• **WHAT IS REQUIRED**
Count up the lines below in which the string "tetragonal" appears. The reply should be that number alone.

□ □ □

Calculated properties

Crystal & Space group & Theory & Single-crystal elastic constant C33 [GPa] & Single-crystal elastic constant C44 [GPa] & Single-crystal elastic constant C66 [GPa] & observed \\
\hline
NaClO$_3$ (sodium chlorate) & P2$_1$3, #198 & r2SCANh & 59.6 & 13.2 & 13.2 & C44 = 11.6 GPa (cubic, single crystal, 298 K) \\
perovskite sodium magnesium fluoride & Pnma, #62 & r2SCAN0 & 134 & 43.5 & 50.3 & - \\
skutterudite cobalt triarsenide & - & r2SCAN0 & 293 & 99.7 & 99.7 & - \\
NaCl-type ytterbium monosulfide & - & HSE06+D3 & 173 & 37.0 & 37.0 & - \\
Mo2BC & Cmcm & revTPSS & 588 & 184 & 189 & - \\
Zr3Al & Pm-3m & r2SCAN0 & 170 & 74.7 & 74.7 & - \\
hexagonal lutetium manganite & P6$_3$cm, #185 & PBE+D3 & 341 & 94.7 & 54.3 & - \\
zinc-blende ZnTe & - & rVV10 & 61.8 & 28.7 & 28.7 & C44 = 31.2 GPa (300 K) \\
galena (PbS) & Fm-3m & SCAN & 138 & 21.6 & 21.6 & C44 = 24.8 GPa (galena, single crystal, 298 K) \\
Nb (niobium) & Im-3m, #229 & LAK & 226 & 14.2 & 14.2 & C44 = 28.7 GPa (bcc, 298 K) \\
LaPdBi & F-43m & revPBE+D3 & 142 & 31.4 & 31.4 & - \\
Li$_2$GeO$_3$ (lithium metagermanate) & Cmc2$_1$, #36 & MS2 & 140 & 54.1 & 37.9 & - \\
rhombohedral bismuth ferrite & - & r2SCAN+U & 158 & 39.0 & 54.5 & C44 = 40 GPa (by acoustic pump-probe spectroscopy, on a single crystal) \\
magnesite (magnesium carbonate) & R-3c, #167 & AM05 & 141 & 51.4 & 86.1 & C33 = 156 GPa (magnesite, 298 K), C44 = 58.4 GPa (Brillouin scattering), C66 = 93 GPa (Brillouin scattering) \\
rock-salt PbTe & Fm-3m & r2SCANh & 117 & 15.9 & 15.9 & C44 = 13 GPa (rock salt, 300 K) \\
MnAl2O4 spinel & Fd-3m & r2SCAN+D4 & 281 & 105 & 105 & C44 = 124.9 GPa (single crystal, Brillouin scattering) \\
Cs2AgBiBr6 & Fm-3m & rVV10 & 46.3 & 6.8 & 6.8 & C44 = 10.1 GPa (single crystal, 293 K, Brillouin light scattering) \\
BiMn2O5 & Pbam & PBE0 & 290 & 81.9 & 71.9 & - \\
ScAlO3 perovskite & Pnma & HSE06+D3 & 431 & 134 & 179 & - \\
zinc-blende cadmium sulphide & - & MS2 & 72.6 & 25.5 & 25.5 & - \\
CoSb$_3$ (cobalt triantimonide) & Im-3, #204 & AM05 & 205 & 54.0 & 54.0 & - \\
chalcopyrite CuInSe2 & I-42d & vdW-DF3-opt2 & 74.4 & 29.4 & 29.4 & - \\
Na$_2$Mg(CO$_3$)$_2$ & R-3, #148 & r2SCAN+D4 & 111 & 26.8 & 70.0 & - \\
SmScO$_3$ (samarium scandate) & Pnma, #62 & rVV10 & 276 & 83.3 & 101 & - \\
Na$_3$Li(SO$_4$)$_2$·6H$_2$O & R3c, #161 & r2SCAN+D3 & 62.0 & 15.3 & 17.6 & - \\
filled skutterudite CeRu4Sb12 & - & revPBE & 186 & 44.3 & 44.3 & - \\
ZB indium phosphide & - & HSEsol & 106 & 48.7 & 48.7 & C44 = 44.2 GPa (zinc-blende, single crystal, 298 K, average of three measurements, ultrasound velocity) \\
hexagonal hafnium diboride & - & DFT-PBE & 443 & 258 & 264 & - \\
skutterudite iridium triarsenide & - & DFT-PBEsol & 276 & 84.7 & 84.7 & - \\
Li$_2$B$_4$O$_7$ (LTB) & I4$_1$cd, #110 & r2SCAN+D4 & 48.0 & 58.1 & 57.6 & C33 = 56.8 GPa (tetragonal (4mm), single crystal), C44 = 57.3 GPa (tetragonal), C66 = 46.7 GPa (tetragonal (4mm), single crystal) \\
chalcopyrite ZnSnP2 & I-42d & optB86b-vdW & 104 & 51.4 & 51.2 & - \\
chalcopyrite silver thiogallate & I-42d, #122 & rev-vdW-DF2 & 74.8 & 21.1 & 31.7 & C33 = 75.8 GPa (tetragonal, single crystal, 298 K), C44 = 24.1 GPa (chalcopyrite, Brillouin scattering), C66 = 30.8 GPa (tetragonal, single crystal, 298 K) \\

□ □ □

• **ANSWER AREA**
2